To leave the discussion at such an abstract level, Professors Lawson and Greve both rightly assert, is not helpful. Professor Greve states the basic question: “what exactly do we want courts to do?” Professor Lawson explains that I need “to spell out the mechanism(s) by which that reconsideration [of judicial deference] will take place.” In a 3000-word opening salvo, it simply was not possible to be very specific, but once the right principles are established, I acknowledge that it is just as important to get down to brass tacks.
Professor Lawson suggests that my “chief target” is the Chevron doctrine, which (roughly) requires judicial deference to any reasonable agency interpretation of an unclear statutory provision. Chevron probably needs to go. Professor Lawson supports my opposition to Chevron, once again suggesting that I don’t need history or political science to object to Chevron since the legal arguments are compelling. While I agree that there is no clear legal (i.e., statutory) authority for the Chevron doctrine, it certainly would not be difficult to take the political route and propose positively eliminating the doctrine by statute. Since many legal thinkers on the left have made Chevron a prime target in recent years, once again this may be a feasible political project.
Chevron has to do with how courts will review agencies’ legal interpretations within the existing administrative state. Professor Greve notes that my argument points in a very different direction – namely, a rethinking of the administrative state from the ground up. I suggested that we consider two alternative models that allow for regulation but with a very different institutional structure: common-law regulation and the German Rechtstaat. As Professor Greve thankfully explains, the Rechtstaat “has nothing to do with small government,” but is primarily concerned with “lawful government – which can be very, very big.” I agree that if we adopted common-law regulation or the Rechtstaat model, we would still have a large government, but we would have a more lawful government.
Professor Greve knows exponentially more than I do about the Rechtstaat, but he draws a helpful distinction between public matters and private rights that I think is instructive. In the Prussian model, independent courts were established for review when actual, individual rights are violated. At the same time, however, administrative courts were established for the adjudication of public matters through an administrative process. With regard to the resolution of public matters, procedures were severely limited, but with independent courts there was de novo review of questions of law and fact.
As a variation on this theme, I would propose serious consideration of Professor Rappaport’s suggestion on this site that certain kinds of adjudications be moved from agencies into independent courts. A helpful rule (which Professor Lawson has explained clearly in his administrative law textbook) is this: if the agency is making a determination that takes life, liberty, or property, private rights are implicated and the decision has to be made by an independent court. Conversely, if the agency is making a determination involving “public matters” an administrative tribunal is fine. But even in this latter case, it is essential to keep the investigators, enforcers, and judges separated as much as possible. (Such distinctions between different types of agency actions incorporate JV DeLong’s thoughtful comment that different agencies are different, and that no “one size fits all” solution to this question is wise.)
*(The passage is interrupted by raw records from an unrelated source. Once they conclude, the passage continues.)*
Machine-learning estimates, not calculations

Calculations on the nearest-neighbour configuration of Li substituting for B and substitutional Al on the B site in h-BN [P63/mmc] with ML-predicted HSE06 (remark: shallow levels aren't counted) yield a distance of the -1/-2 level below the conduction band of 2.68 eV.

Calculations on the nearest-neighbour configuration of substitutional Cl on the Si site and the Cl_i defect in 4H-SiC with ML-predicted HSE06 (remark: shallow levels aren't counted) yield a CBM-referenced depth of ε(0/-1) of 0.55 eV.

Calculations on interstitial Cr next to interstitial O in α-Al2O3 with ML-estimated HSE06 (remark: shallow levels aren't counted) yield a 0/-1 thermodynamic level below the CBM of 3.42 eV.

With ML-predicted HSE06, we obtain for a vacant Al site immediately neighbouring As occupying one O site in rhombohedral LaAlO3 (remark: shallow levels aren't counted) a ε(0/-2) measured down from the conduction band edge of 2.67 eV.

Calculations on interstitial Cu next to interstitial H in C [Fd-3m] with surrogate HSE06 (remark: shallow levels aren't counted) yield a transition level below conduction band (0/-1) of 0.01 eV.

With ML-predicted HSE06, we obtain for an O_N substitution next to a carbon interstitial in wurtzite AlN [P63mc] (remark: shallow levels aren't counted) an energy of the +2/+1 transition below the conduction band bottom of 4.19 eV.

With estimated HSE06, we obtain for the V_Ga-Be_i complex in wurtzite GaN (remark: shallow levels aren't counted) a distance of the +1/0 level below the conduction band of 2.59 eV.

Calculations on the As_In-W_Zn pair in InGaZnO4 [P2/m] (an ordered alloy) with ML-estimated HSE06 (remark: shallow levels aren't counted) yield a charge transition level (+3/+2) below the conduction band minimum of 0.85 eV.

Calculations on the 1NN complex of Ca occupying one Hf site with the Ca-on-Hf substitution in monoclinic HfO2 [P21/c] with ML-HSE06 (remark: shallow levels aren't counted) yield a transition level below conduction band (-2/-4) of 3.65 eV.

With ML-estimated HSE06, we obtain for a complex of Te occupying one S site and As substituting for S at nearest-neighbour separation in bulk 2H-MoS2 (remark: shallow levels aren't counted) a distance of the +1/0 level below the conduction band of 1.41 eV.

With ML-predicted HSE06, we obtain for the Ca_Ga-Mg_Ga pair in zinc-blende GaAs (remark: shallow levels aren't counted) a transition level below conduction band (-1/-2) of 1.03 eV.

With ML-HSE06, we obtain for a complex of N substituting for Ge and P substituting for Ge in SiGe, ordered as zinc blende (the real alloy is random) (remark: shallow levels aren't counted) a charge transition level (+2/+1) below the conduction band minimum of 1.1 eV.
Machine-learning estimates, not calculations

zinc-blende ZnTe, interstitial vanadium diffusion, q=+1 by ML-HSE06 -> migration barrier 0.88 eV
MoS2 (P63/mmc), Sc_int(+3), bulk 2H by ML-r2SCAN -> diffusion barrier 1.31 eV
AlAs (F-43m), Mo_Al-V_Al pair with charge -2, zinc-blende by ML-predicted r2SCAN -> migration barrier 2.33 eV
GaP (F-43m), interstitial Re diffusion, zinc-blende, charge -1 by surrogate r2SCAN -> diffusion barrier 1.11 eV
CdTe (F-43m), interstitial Au in charge state +1, zinc-blende by surrogate r2SCAN -> migration barrier 0.52 eV
Y2O3 (Ia-3), Cl on the O site paired with a O vacancy in the +1 charge state, bixbyite by ML-HSE06 -> migration energy 2.79 eV
CoSi2, vacancy-mediated Sb_Co (V_Co partner), fluorite-type by ML-estimated r2SCAN -> migration enthalpy 3 eV
monoclinic ZrO2, interstitial C atom in charge state +2 by ML-estimated HSE06 -> rate-limiting migration barrier 1.42 eV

Estimates for ideal, clean interfaces

Crystal  Functional  Ideal work of separation [J m-2]
trigonal HfSe<sub>2</sub>(0001) with an orthorhombic KCuO<sub>2</sub>(010) overlayer  ML-r2SCAN+rVV10  0.26
R-3c LaAlO3(11-20) on Ima2 Ca2Al2O5(010)  ML-r2SCAN+rVV10  3.36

Machine-learning estimates, not calculations

ML-predicted r2SCAN+rVV10 gives Ag2O(100) with a V3S(110) overlayer (remark: this method failed a lab check: work of separation) an interfacial work of separation of 3.8 J m⁻². ML-predicted r2SCAN+rVV10 gives Ce(111) bonded to VSi2(0001) (remark: this method has passed no lab check, and failed one on pairs that react) an interfacial work of separation of 3 J m⁻². ML-predicted r2SCAN+rVV10 gives Pm-3m Sr3SnO(110) on Im-3m Li(110) an interfacial work of separation of 0.9 J m⁻². ML-predicted r2SCAN+rVV10 gives BaAg2(112) with a VP(10-10) overlayer an interfacial work of separation of 1.6 J m⁻².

Estimates for ideal, clean interfaces

Compound; Method; Remark; Work of separation [J m-2]
Be(10-10) [P63/mmc] deposited on Bi2O2Se(112) [I4/mmm]; ML-predicted r²SCAN+rVV10; this method failed a lab check: work of separation; 1.6
NbAs(001) [I41md] deposited on Cu2GeTe3(010) [Imm2]; ML-predicted r²SCAN+rVV10; -; 2.52
TiSi2(001) [Fddd] deposited on Ti2AlN(0001) [P63/mmc]; ML-predicted r²SCAN+rVV10; -; 4.46
LuMg(100) [Pm-3m] deposited on Ti2AlC(0001) [P63/mmc]; ML-predicted r²SCAN+rVV10; -; 2.89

Estimated by a model fitted to DFT

a Cu2GeTe3(101)/TiSi2(001) [Fddd] stack was studied in ML-estimated r2SCAN+rVV10, where its work per unit area to separate the interface into two free surfaces equals 1.77 J m⁻².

Estimated by a model fitted to DFT

formula & functional & remark & result \\
\hline
P63/mmc Cd(10-11) on I4/mcm SrS2(001) & estimated r2SCAN+rVV10 & this method failed a lab check: work of separation & work of separation (WoS) 1.4 J/m² \\
ThRh$_{3}$ (100) [Pm$\bar{3}$m]/Ra (100) [Im$\bar{3}$m] & estimated r2SCAN+rVV10 & - & work of separation (WoS) 2.5 J/m² \\
Ag (111) [Fm$\bar{3}$m]/BaZnO$_{2}$ (0001) [P3$_{1}$21] & estimated r2SCAN+rVV10 & this method failed a lab check: work of separation & work of separation (WoS) 0.7 J/m² \\
LaTe (100) [Fm$\bar{3}$m]/Ag$_{2}$SiO$_{3}$ (001) [P2$_{1}$2$_{1}$2$_{1}$] & estimated r2SCAN+rVV10 & this method failed a lab check: work of separation & work of separation (WoS) 2 J/m² \\
Ir (001) on a polar orthorhombic hafnia-type ZrO$_{2}$ (110) substrate & estimated r2SCAN+rVV10 & this method failed a lab check: a work of adhesion's change between two substrates & interfacial cleavage energy 1.8 J/m² \\
Ta$_{2}$Se$_{3}$ (10$\bar{1}$) [P2$_{1}$/m]/NbC (100) [Fm$\bar{3}$m] & estimated r2SCAN+rVV10 & - & work of separation (WoS) 0.8 J/m² \\
Rh (111) [Fm$\bar{3}$m]/TaGe$_{2}$ (10$\bar{1}$1) [P6$_{2}$22] & estimated r2SCAN+rVV10 & - & work of separation (WoS) 4.1 J/m² \\
Ag$_{2}$BaSnS$_{4}$ (001) [I222]/HgI$_{2}$ (001) [P4$_{2}$/nmc] & estimated r2SCAN+rVV10 & - & work of separation (WoS) 0.2 J/m² \\
Ag$_{3}$Sn (100) [Pmmn]/YP (100) [Fm$\bar{3}$m] & estimated r2SCAN+rVV10 & - & work of separation (WoS) 1.1 J/m² \\
ZrN (100) [Fm$\bar{3}$m]/BaSiO$_{3}$ (001) [P2$_{1}$2$_{1}$2$_{1}$] & estimated r2SCAN+rVV10 & this method failed a lab check: work of separation & work of separation (WoS) 0.9 J/m² \\
Ti$_{3}$AlN (111) [Pm$\bar{3}$m]/NbGe$_{2}$ (0001) [P6$_{2}$22] & estimated r2SCAN+rVV10 & - & work of separation (WoS) 4.3 J/m² \\
Bi₂GeTe₄ (0001) (R3̄m) covered by Cu₂ZnGeS₄ (110) (I4̄2m) & estimated r2SCAN+rVV10 & - & work of separation (WoS) 0.3 J/m² \\
Rh (110) [Fm$\bar{3}$m]/YB$_{4}$ (110) [P4/mbm] & estimated r2SCAN+rVV10 & - & work of separation (WoS) 4.7 J/m² \\
TiAlN$_{2}$ (110) [P4/mmm] [rock salt (100)]/ZnFe$_{2}$O$_{4}$ (100) [Fd$\bar{3}$m] & estimated r2SCAN+rVV10 & this method failed a lab check: work of separation & work of separation (WoS) 3 J/m² \\
Tm (10$\bar{1}$1) [P6$_{3}$/mmc]/SrF$_{2}$ (111) [Fm$\bar{3}$m] & estimated r2SCAN+rVV10 & this method failed a lab check: work of separation & work of separation (WoS) 1 J/m² \\
ZrSi (010) [Cmcm]/GeSe (001) [Pnma] & estimated r2SCAN+rVV10 & this method failed a lab check: work of separation & work of separation (WoS) 0.8 J/m² \\
Cu$_{6}$Sn$_{5}$ (001) [C2/c]/IrGe (011) [Pnma] & estimated r2SCAN+rVV10 & - & work of separation (WoS) 2.4 J/m² \\
W (100) [Im$\bar{3}$m]/ThSe (100) [Fm$\bar{3}$m] & estimated r2SCAN+rVV10 & - & work of separation (WoS) 2.5 J/m² \\
Co (0001) on an AlPO$_{4}$ (10$\bar{1}$2) substrate & estimated r2SCAN+rVV10 & this method failed a lab check: a work of adhesion's change between two substrates & interfacial cleavage energy 1.1 J/m² \\
Cu$_{3}$Al (100) [Pmmn]/Pa (101) [I4/mmm] & estimated r2SCAN+rVV10 & - & work of separation (WoS) 3.3 J/m² \\
RbH (110) [Fm$\bar{3}$m]/Ag$_{2}$GeO$_{3}$ (001) [P2$_{1}$2$_{1}$2$_{1}$] & estimated r2SCAN+rVV10 & - & work of separation (WoS) 1.3 J/m² \\
TiN (100) [Fm$\bar{3}$m]/AgGaS$_{2}$ (101) [I$\bar{4}$2d] & estimated r2SCAN+rVV10 & this method failed a lab check: work of separation & work of separation (WoS) 0.9 J/m² \\
ZrSiS (001) [P4/nmm]/Mo$_{2}$C (111) [Pbcn] & estimated r2SCAN+rVV10 & - & work of separation (WoS) 2.1 J/m² \\
I41md NbP(001) on Cmcm NiB(111) & estimated r2SCAN+rVV10 & - & work of separation (WoS) 4.6 J/m² \\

Machine-learning estimates, not calculations

ordered Hf₀.₅Zr₀.₅O₂ (Pc), complex formed by beryllium on the zirconium site and an oxygen vacancy, ordered alloy phase by estimated HSE06 -> binding energy (positive if they attract) (Be_Zr(-2) + v_O(+2) → Be_Zr–v_O(0)) 2 eV
4H-SiC (P63mc), Bi on Si's site next to interstitial Cu by surrogate HSE06 -> binding energy (positive if they attract) (Bi_Si(+1) + Cu_i(+1) → Bi_Si–Cu_i(+2)) -0.34 eV
C (Fd-3m), S on C's site next to interstitial Cl by ML-estimated HSE06 -> binding energy (positive if they attract) (between neutral defects) 2.31 eV
BN (F-43m), P on B's site next to interstitial Na by ML-HSE06 -> binding energy (positive if they attract) (Fermi level at mid-gap) -1.54 eV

Machine-learning estimates, not calculations

Formula	Method	Remark	Result
film of RuAl(110) on LiTaO3(11−20)	surrogate r2SCAN+rVV10	this method failed a lab check: a work of adhesion's change between two substrates	ideal work of separation (W_sep) 1.95 J/m^2
Cmcm Fe3Al2Si4(010) on Fm-3m ZrO2(110)	surrogate r2SCAN+rVV10	this method failed a lab check: work of separation	separation work 2.6 J/m^2
fcc Ni(111)/orthorhombic Ag3Sn(100) junction	surrogate r2SCAN+rVV10	-	separation work 2.74 J/m^2
hexagonal WC(10-10)/cubic CuI(100) junction	surrogate r2SCAN+rVV10	this method failed a lab check: work of separation	separation work 1.1 J/m^2
hexagonal Ru2B3(10-11)/cubic LaSe(100) junction	surrogate r2SCAN+rVV10	-	separation work 2.2 J/m^2
orthorhombic Te2SO7(110)/orthorhombic RuSb2(010) junction	surrogate r2SCAN+rVV10	-	separation work 0.5 J/m^2
film of La(001) on NbN(001)	surrogate r2SCAN+rVV10	this method has passed no lab check, and failed one on pairs that react	ideal work of separation (W_sep) 1.98 J/m^2
Fm-3m YSb(100) on Fm-3m YP(100)	surrogate r2SCAN+rVV10	-	separation work 0.7 J/m^2
CsCl-type ThTe(111)/TiO2(101) [P42/mnm] junction	surrogate r2SCAN+rVV10	this method failed a lab check: work of separation	separation work 2.81 J/m^2
rhombohedral Sb(0001)/monoclinic Bi2O3(010) junction	surrogate r2SCAN+rVV10	this method failed a lab check: work of separation	separation work 0.27 J/m^2
trigonal Co2AlSi2(0001)/cubic ZrC(100) junction	surrogate r2SCAN+rVV10	-	separation work 2.72 J/m^2
tetragonal TaAs(001)/orthorhombic InOF(101) junction	surrogate r2SCAN+rVV10	this method failed a lab check: work of separation	separation work 3.05 J/m^2
hexagonal WSe2(0001)/hexagonal InGaO3(0001) junction	surrogate r2SCAN+rVV10	-	separation work 0.26 J/m^2
cubic LaTe(100)/orthorhombic Pt3Ge2(100) junction	surrogate r2SCAN+rVV10	-	separation work 2.25 J/m^2
P21/m TaSe3(10-2) on Fm-3m Cu(100)	surrogate r2SCAN+rVV10	-	separation work 1.42 J/m^2
orthorhombic Ba2ZnSb2(110)/cubic AgBr(111) junction	surrogate r2SCAN+rVV10	-	separation work 1.01 J/m^2
rhombohedral LiTaO3(11-20)/orthorhombic TlF3(010) junction	surrogate r2SCAN+rVV10	-	separation work 1.94 J/m^2
Rh(001) on LiAlO2(100) (γ-LiAlO2 structure)	surrogate r2SCAN+rVV10	this method failed a lab check: a work of adhesion's change between two substrates	ideal work of separation (W_sep) 0.94 J/m^2
P4mm PbTiO3(100) on F-43m AlAs(100)	surrogate r2SCAN+rVV10	-	separation work 1.86 J/m^2
cubic NiAl(110)/rhombohedral NaTmS2(10-14) junction	surrogate r2SCAN+rVV10	this method failed a lab check: work of separation	separation work 1 J/m^2
orthorhombic Ti6Ge5(010)/L12 CuAu3(100) junction	surrogate r2SCAN+rVV10	-	separation work 3.12 J/m^2
tetragonal Nb3Si(110)/B2 YAg(110) junction	surrogate r2SCAN+rVV10	-	separation work 2.86 J/m^2
α-MoB(001)/rhombohedral NaScO2(10-14) junction	surrogate r2SCAN+rVV10	this method failed a lab check: work of separation	separation work 1.63 J/m^2
Fm-3m YP(100) on P63/mmc Al5C3N(0001)	surrogate r2SCAN+rVV10	this method failed a lab check: work of separation	separation work 0.84 J/m^2
Ga(010) on NiSi(210) (MnP structure)	surrogate r2SCAN+rVV10	this method has passed no lab check, and failed one on pairs that react	ideal work of separation (W_sep) 2.25 J/m^2
fcc Pb(100)/cubic BaZrO3(110) junction	surrogate r2SCAN+rVV10	this method failed a lab check: work of separation	separation work 0.51 J/m^2
Fm-3m Rh(111) on Pm-3m Cu3Au(111)	surrogate r2SCAN+rVV10	-	separation work 4.09 J/m^2
R-3m PtCoO2(01-12) on P42/mnm ZnF2(100)	surrogate r2SCAN+rVV10	this method failed a lab check: work of separation	separation work 0.94 J/m^2
cubic BAs(100)/tetragonal BaS3(001) junction	surrogate r2SCAN+rVV10	-	separation work 1.12 J/m^2
Fm-3m Pt(100) on I4/mmm Y2BiO2(101)	surrogate r2SCAN+rVV10	-	separation work 2.57 J/m^2
cubic LuRh2(110)/tetragonal TaP(103) junction	surrogate r2SCAN+rVV10	-	separation work 3.7 J/m^2
I41/amd CaCrO4(100) on Fm-3m Rb2PbCl6(111)	surrogate r2SCAN+rVV10	-	separation work 0.4 J/m^2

As is probably apparent by now, I don’t exactly know what exactly needs to be done to (in Professor Greve’s words) “re-constitutionalize the administrative state.” But I am convinced that the administrative state needs to be re-constitutionalized and that such a project will involve going “outside the domain of administrative law.” And the most likely forum for conjuring up principled and thoughtful reforms is one that brings together scholars who take constitutionalism seriously. So I thank the Liberty Fund for facilitating this exchange.